The FROC was unable to assess the efficacy and comprehensiveness of the existing regime for data capturing and reporting on covered public entities.
FROC expects to be provided with information requested to assess the implementation status of these initiatives and to corroborate representations and assertion made.
Paragraph 6(c): Stipulates that “no announcements or implementation of any new policy initiative, unless measures that offset the impact of the policy initiative on the primary balance or overall level of spending have been identiﬁed”.
The FROC noted that in 2016, the 2017 Budget announced a number of relief measures to be implemented in 2017.

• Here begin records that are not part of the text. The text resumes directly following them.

formula  symmetry  case  method  remark  result
Mn3Sn2Se3S5  C2/m  -  ML-r²SCAN+rVV10  -  estimated electronic band gap 0.00 eV
KAu(IO3)4  P1  -  ML-r²SCAN, quasi-harmonic to first order  -  αV/3 at 300 K (r2SCAN) 20.4 ppm/K
interface of K0.5Na0.5TaO3 with LaGaO3, (001) orientation, at the in-plane lattice constant of LaInO3  -  -  an ML model of a dielectric-dependent hybrid+SOC  this method failed a lab check  valence band offset of K0.5Na0.5TaO3 with respect to LaGaO3 0.03 eV
RuAgZnCuP4  I-4  -  ML-r²SCAN+rVV10  -  estimated electronic band gap 0.00 eV
interface of AlGaN (12.5% Al) with InAlN (37.5% In), (0001) orientation, at the in-plane lattice constant of AlN  -  -  ML-HSE06+SOC  this method failed a lab check  conduction band offset of In0.375Al0.625N with respect to Al0.125Ga0.875N -0.66 eV
RbTaO4  I41/a  -  ML-r2SCAN meta-GGA  -  modulus of rigidity (G) 11.9 GPa
Bi2GeSO8  P-1  -  ML-HSE06 hybrid DFT  -  estimated electronic band gap 4.44 eV
PdBi2 contact to single-layer GaTe  -  -  ML-r²SCAN+rVV10 with HSE06 band edges  this method failed a lab check  n-type barrier height 0.38 eV
K3ScF6  P21/c  -  ML-r²SCAN+U  -  modulus of rigidity (G) 15.5 GPa
Pr2Ti3O9  C2  Ti and Pr on each other's sites, charge: 0  ML-r²SCAN+U  -  swap energy ΔE_swap for two nearby atoms 3.02 eV
CeZn2Co3B12  Pm  -  ML-r2SCAN meta-GGA  -  electron-phonon resistivity at 300 K 48 uOhm cm
TiSe2 contact to single-layer h-BN  -  -  ML-r²SCAN+rVV10 with HSE06 band edges  this method failed a lab check  n-type barrier height 3.99 eV
Ca(111) on BeO(10−10) (wurtzite structure)  -  -  ML-r²SCAN+rVV10 with HSE06 band edges  -  n-type barrier height 3.90 eV
Zr(10-11) (P63/mmc) deposited on InAs(110) (F-43m)  -  -  ML-r²SCAN+rVV10 with HSE06 band edges  this method failed a lab check  n-type barrier height -0.37 eV
non-crystalline Co39Ti13Ta31Zr17  -  -  ML-r2SCAN meta-GGA  a learned potential made the glass  volumetric mass density 10.65 g/cm3
Li6Y3Sc2GaC6  Cc  -  ML-HSE06 hybrid DFT  -  estimated electronic band gap 1.04 eV
Rb2NbF5Cl  I4mm  -  ML-HSE06 hybrid DFT  -  estimated electronic band gap 2.56 eV
monolayer SnSe on TiN(110)  -  -  ML-r²SCAN+rVV10  -  work of adhesion W_adh for rigid separation 3.06 J/m^2
amorphous B69Si31 at 2.421 g/cm³  -  -  ML-r²SCAN+rVV10  a learned potential made the glass  formation energy relative to the pure elements 0.29 eV per atom
Ba2ScIr3Ge4  P-4m2  -  ML-r2SCAN meta-GGA  -  free-carrier plasma frequency 3.57 eV
amorphous As63Sc37 oxide  -  -  ML-r2SCAN meta-GGA  a learned potential made the glass  energy of formation (E_form) -2.47 eV per atom
Sr5Sb4Rh  Fd-3m  -  ML-r2SCAN meta-GGA  -  bulk modulus 38.1 GPa
56.7SnO2–40.2ZrO2–3.1Ga2O3 glass (mol%)  -  -  ML-r²SCAN+rVV10  a learned potential made the glass  volumetric mass density 6.06 g/cm3
CaUO4(01-12) (R-3m) with a CaF2(110) (Fm-3m) overlayer  -  -  ML-r²SCAN+rVV10  this method failed a lab check  work per unit area to separate the interface into two free surfaces 1.04 J/m^2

the bismuth indium selenide BiIn2Se4 in I4/m was studied in ML-r2SCAN and r2SCAN+rVV10, where its static dielectric constant κ equals 17.3. Within ML-r2SCAN, GaTi2SbO8 in P2/c is found to have a static dielectric constant κ of 27.3. SrAg2O4 in C2/c was studied in ML-r2SCAN and HSE06, where its high-frequency relative permittivity equals 5.97. Within ML-r2SCAN with HSE06 band edges, the Sn(Ta) defect in strontium tantalum nitride Sr2TaN3 in C2/c (remark: further charges may be stable) is found to have a (+1/0) thermodynamic transition level above the valence band edge of 0.67 eV. Rb2WI4Cl2 in P41212 was studied in ML-r2SCAN+U+rVV10, where its formation energy from the elements equals -1.14 eV/atom. Within an ML model of a learned potential, a-SrO-SiO2-Ta2O5 (34.6 mol% SiO2 and 4.7 mol% Ta2O5, balance SrO) is found to have a mass density of 4.31 g/cm3. Within ML-HSE06+SOC, the interface of In0.8125Al0.1875As0.0625P0.9375 with In0.5Ga0.5As0.9375P0.0625 on a (110) Cd0.0625Mg0.9375Se substrate (remark: this method failed a lab check) is found to have a band offset VBM(In0.8125Al0.1875As0.0625P0.9375) − VBM(In0.5Ga0.5As0.9375P0.0625) of -0.46 eV. Within ML-r2SCAN+rVV10, K (110) in contact with CrB-type NbB (111) (remark: this method failed a lab check) is found to have a work of separation W_sep of 1.03 J m-2. RuAl (110) in contact with MnP-type IrSi (010) was studied in ML-r2SCAN+rVV10 (remark: this method failed a lab check), where its work of separation W_sep equals 4.19 J m-2. the barium tin platinum oxide Ba4Sn2PtO10 in R32 was studied in ML-r2SCAN, where its high-frequency relative permittivity equals 4.34. A (11-20)-oriented surface of barium indium protactinium oxide Ba2InPaO6 in R-3 was studied in ML-BEEF-vdW, on RPBE's structures, where its adsorption energy ΔE_H calculated with the BEEF-vdW functional equals -0.46 eV. Within ML-r2SCAN+rVV10, the (112) surface of CuSiSb2P2 in I4/mmm is found to have a surface formation energy of 0.53 J m-2. Within ML-r2SCAN, Sr3Si6Ni10IrRh in Pnma is found to have a formation energy from the elements of -0.56 eV/atom. Within ML-r2SCAN, Zr2N3S in P4mm is found to have a bulk elastic modulus of 170 GPa. Within ML-r2SCAN+rVV10 with HSE06 band edges, I4/mmm SnF4(001) on P63mc BeO(11-20) is found to have a band offset VBM(SnF4) − VBM(BeO) of -3.67 eV. Within ML-r2SCAN, the v(Ti)^{0} defect in Lu8Ti12Rh10S2N3 in Fd-3m (Ti-rich regime) is found to have an E_form of 1.86 eV.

Surrogate-model predictions for real and hypothetical materials (not simulated directly):

We ran an ML model of the study of adsorption in HSE06 (starting from r²SCAN's structures) on the (010) Ge3 Mg3 Ni2 surface (Cmcm) and found that its HSE06 adsorption energy of Cl is -1.62 eV.
When amorphous Ge13Ag17Te36Se34 is calculated with ML-r²SCAN with HSE06's shift (remark: a learned potential made the glass; this method failed a lab check), the estimated Tauc gap energy E<sub>T</sub> is 0.56 eV.
We ran ML-r²SCAN+rVV10 with HSE06 band edges on face-centered cubic Au(100) on top of tetragonal Zr<sub>3</sub>GeO<sub>8</sub>(103) (remark: this method failed a lab check) and found that its n-type SBH is 2.82 eV.
When the (001) surface of In8Ag7Bi16Pd49 (I4mm) is calculated with ML-r2SCAN meta-GGA, the WF is 4.23 eV.
When C<sub>8</sub>H<sub>8</sub>N<sub>2</sub>O<sub>2</sub>S<sub>4</sub>Zn (P-1) is calculated with ML-r²SCAN and r²SCAN+rVV10, the static dielectric constant is 4.63.
We ran ML-r2SCAN meta-GGA on a neutral B vacancy in ScB7Se12 (P-1) (B-rich) and found that its E<sub>f</sub> is 1.75 eV.
We ran ML-r²SCAN+rVV10 on the Td-MoTe<sub>2</sub>/1L-WS<sub>2</sub> junction and found that its unrelaxed work of separation W<sub>sep</sub> is 0.26 J m-2.
When Zr<sub>44</sub>Ni<sub>56</sub> amorphous alloy is calculated with ML-r2SCAN meta-GGA (remark: a learned potential made the glass), the formation energy per atom (E<sub>form</sub>) is -0.33 eV per atom.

formula & symmetry & case & theory & remark & result \\
\hline
orthorhombic Mn9Br2Cl16 & Pnnm & - & ML-r2SCAN+rVV10 & - & formation energy -1.61 eV/atom \\
RbMgH3 & P63/mmc & - & ML-HSE06 & - & predicted band gap 3.87 eV \\
tetragonal calcium yttrium fluoride (CaYF5) & P4 & yttrium-on-calcium antisite, at the chemical potential limit most favorable to the defect & ML-r2SCAN with HSE06 band edges & further charges may be stable & formation energy with Fermi level in mid gap -2.53 eV \\
triclinic calcium manganese beryllium arsenide (Ca8Mn15BeAs16) & P1 & - & ML-r2SCAN & - & bulk modulus 58 GPa \\
amorphous SiO2/HfO2 gate stack with 75% W–25% Sc oxide dipole layer & - & - & ML-r2SCAN & a learned potential made the glass; this method failed a lab check; the HfO2 is largely crystalline & threshold shift -0.156 V \\
monoclinic GdHgGaTiO6 & Pc & - & ML-r2SCANh & without LO-TO splitting & highest zone-center phonon frequency 747 cm-1 \\
trigonal CoGeMoSe6 & P3m1 & - & ML-r2SCAN+rVV10 & - & predicted band gap 0.00 eV \\
tetragonal SbS & I41/a & - & ML-HSE06 & - & predicted band gap 1.74 eV \\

These measures included: tax registration amnesty; the tax filing amnesty for annual stamp tax; reduction in the price of the 20-pound cylinder; reduction of the lower rate for the personal income tax rate from 15% to 10%; and removal of all income tax on pension income. It was pointed out that the fiscal space was sufficient to accommodate revenue loss from the income tax change, without the introduction of offsetting measures.
The FROC noted that the impact of these relief measures would be offset by strengthened primary expenditure management systems and improved tax collections.
In terms of the latter, VAT receipts were bolstered by the full application of this tax on bank service charges from 01 August 2016.
The FROC commends the efforts by the fiscal authorities in this area of the FRA.